Bayesian Optimization for Fast Radio Mapping and Localization with an Autonomous Aerial Drone
Paul S. Kudyba, Qin Lu, Haijian Sun
TL;DR
This work addresses autonomous drone localization using narrowband radio signals by combining Gaussian Process-based radio mapping with Bayesian optimization to select informative sampling locations. The radio field $f(\cdot)$ is modeled with a GP prior $f(\cdot) \sim \mathcal{GP}(m(\cdot), k(\cdot,\cdot))$, yielding a posterior mean $\mu(\mathbf{x})$ and uncertainty $\sigma(\mathbf{x})$ that guide transmitter localization. An Upper Confidence Bound acquisition $\mathrm{UCB}(\mathbf{x};\beta_n) = \mu(\mathbf{x}) + \beta_n \sigma(\mathbf{x})$ drives the next sampling location, balancing exploration and exploitation as the drone operates under a narrowband channel model. The evaluation spans simulation, lab emulation, and an AERPAW flight, demonstrating localization within tens of meters under favorable conditions while highlighting transfer gaps between emulation and real-world data that warrant a more tightly integrated digital twin for robust field deployment.
Abstract
This paper explores how a flying drone can autonomously navigate while constructing a narrowband radio map for signal localization. As flying drones become more ubiquitous, their wireless signals will necessitate new wireless technologies and algorithms to provide robust radio infrastructure while preserving radio spectrum usage.
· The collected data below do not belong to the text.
Computed values

| formula | symmetry | system | method | remark | result |
|---|---|---|---|---|---|
| gas-phase dissociation InMe2(dmp)⁺ → InMe(dmp) + CH3⁺ | - | dmp: 3-dimethylaminopropyl | ωB97M-V//ωB97X-D3(BJ) | not checked against measurements | dissociation energy at 0 K 5.55 eV |
| monoclinic hafnium oxide | P21/c, monoclinic | vacancy–zirconium defect pair (V_O–Zr_Hf), charge +2, on the O site with 3 Hf at 2.04 to 2.14 Å, atom: Zr with 6 O at 2.03 to 2.21 Å, part of the defect | r²SCAN ΔSCF | such values missed their lab check, which had only other elements | initial-state Zr 3d binding-energy shift with respect to the Zr_Hf defect with charge 0 0.60 eV |
| the gas-phase ligand exchange Ti(CH3)Cl3 + AlH3 → TiHCl3 + AlH2(CH3) | - | - | CCSD(T)//ωB97X-D3(BJ) | not checked against measurements; a lower saddle may exist; its basis overbinds saddles with such heavy atoms, so the barrier is probably too low | TS enthalpy at 298 K relative to separated reactants (singlet pathway, step 1 of 2) 0.5 kJ/mol |
| amorphous silicon nitride with excess silicon and 13 at.% incorporated H (SiN:H, simulated as Si52N56H16) | - | reaction Si-N + H2O → Si-OH + H-N of one molecule with one Si-N bond, at one 1.75 Å bond picked for a low transition state, with the attacked Si bonded to 3 N and 1 Si, and the leaving N to 1 H and 2 Si at angles of 109° and 123° to the bond | rev-vdW-DF2 on r²SCAN+rVV10 geometries | the same calculation in r2SCAN+rVV10 missed its lab check on reaction energies; the glass is a bond-switching model; the attacked bond doesn't fully break | ΔE_rxn (vs. free molecule + empty glass, negative = favourable) -0.99 eV |
| AlEt3 adsorbed on fluorinated monoclinic ZrO2(-111), with 18.0 F per nm² | - | molecular adsorption, coverage 0.75 nm⁻² | r²SCAN+rVV10 | partly dissociated, with a bond stretched by over 18%; the surface is metastable, as it has a lower form; a bond of the surface opens | shortest C_ads–Zr_surf bond distance 2.34 angstrom; shortest Al_ads–F_surf bond distance 1.82 angstrom; largest Δr(Al–C) upon adsorption 0.423 angstrom; largest change in C–C bond distance upon adsorption -0.013 angstrom |
| reaction AgCl(CO)(g) + e⁻ → Ag(CO)⁺(g) + Cl⁻(g) + e⁻ | - | - | PBE0-D3(BJ)//ωB97X-D3(BJ) | not checked against measurements | Eth (thermochemical, 0 K) 7.26 eV |
| Zn–Cs pair (neutral atoms, isolated) | - | lowest-energy state found, ratio of the interatomic potential to the unscreened nuclear repulsion | scalar-relativistic r²SCAN | not checked against measurements | screening function at an interatomic distance of 3.5 Å -2.66e-06; screening function at an interatomic distance of 3.75 Å -1.34e-05 |
| amorphous InGaZnO_x (In/Ga/Zn molar ratio 1/3/2) | - | Ga atom (bonded to 4 O; 3.51 Å from the defect) at an O vacancy holding two H (charge +2; as one H on metal and a hydroxyl; the missing O was bonded to 2 In and 1 Ga; nearest metals Ga at 1.9 Å, In at 2.1 Å, In at 2.2 Å, Ga at 3.2 Å and Ga at 3.2 Å) | LAK on r²SCAN geometries | such values missed their lab check; a learned potential made the glass | ⁷¹Ga NMR quadrupolar coupling parameter C_Q 14.9 MHz |
| InAs (F-43m) with Be on 6.25% of the In sites (1.1×10²¹ cm⁻³) | - | periodic array of neutral dopants, at the undoped r2SCAN+rVV10 lattice, no spin-orbit coupling | r²SCAN | the same calculation in HSE06 missed its lab check | calculated doping-induced change in the separation of the host-like conduction and valence band edges 0.072 eV |
| excess Li atom in non-crystalline MgSiO3 | - | charge +1 e, most stable site in each amorphous cell, cell-averaged | r²SCAN | this method missed its lab check; a learned potential made the glass | shortest Li–X distance (X = any atom) 1.88 angstrom |
| reaction Rh(CH2CHCH2)(CO)2* + H* → Rh(CO)2* + CH3CHCH2* on the Rh(211) surface | - | - | rev-vdW-DF2 | the saddle is only one stage's, and another may be higher; DFT didn't follow the whole path | r(Rh···C) of the scissile bond in the transition structure 2.13 angstrom; C–H distance in the transition state, forming bond 1.38 angstrom; absolute value of the transition-state imaginary frequency, frozen slab 506 1/cm; net Bader charge on the adsorbate in the activated complex -0.28 e; ZPE(TS) − ZPE(reactant state) 0.01 eV |
| bare (100) surface of TiN | - | ordered monolayer of the carboxylic acid C5H10O2 (R-COOH → RCOO* + ½ H2, R = butyl) | BEEF-vdW on rev-vdW-DF2 geometries | this kind of calculation missed its lab check | grafting density giving the lowest per-molecule energy (of 3.2, 3.74 and 4.48) 4.48 molecules/nm² |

A potential solution for this spectrum-sharing localization challenge is to limit the bandwidth of any transmitter beacon. However, location signaling with a narrow bandwidth necessitates improving a wireless aerial system's ability to filter a noisy signal, estimate the transmitter's location, and self-pilot to improve the location estimate. By showing results through simulation, emulation, and a final drone flight experiment, this work provides an algorithm using a Gaussian process for radio signal estimation and Bayesian optimization for drone automatic guidance. This research supports advanced radio and aerial robotics applications in critical areas such as search-and-rescue, last-mile delivery, and large-scale platform digital twin development.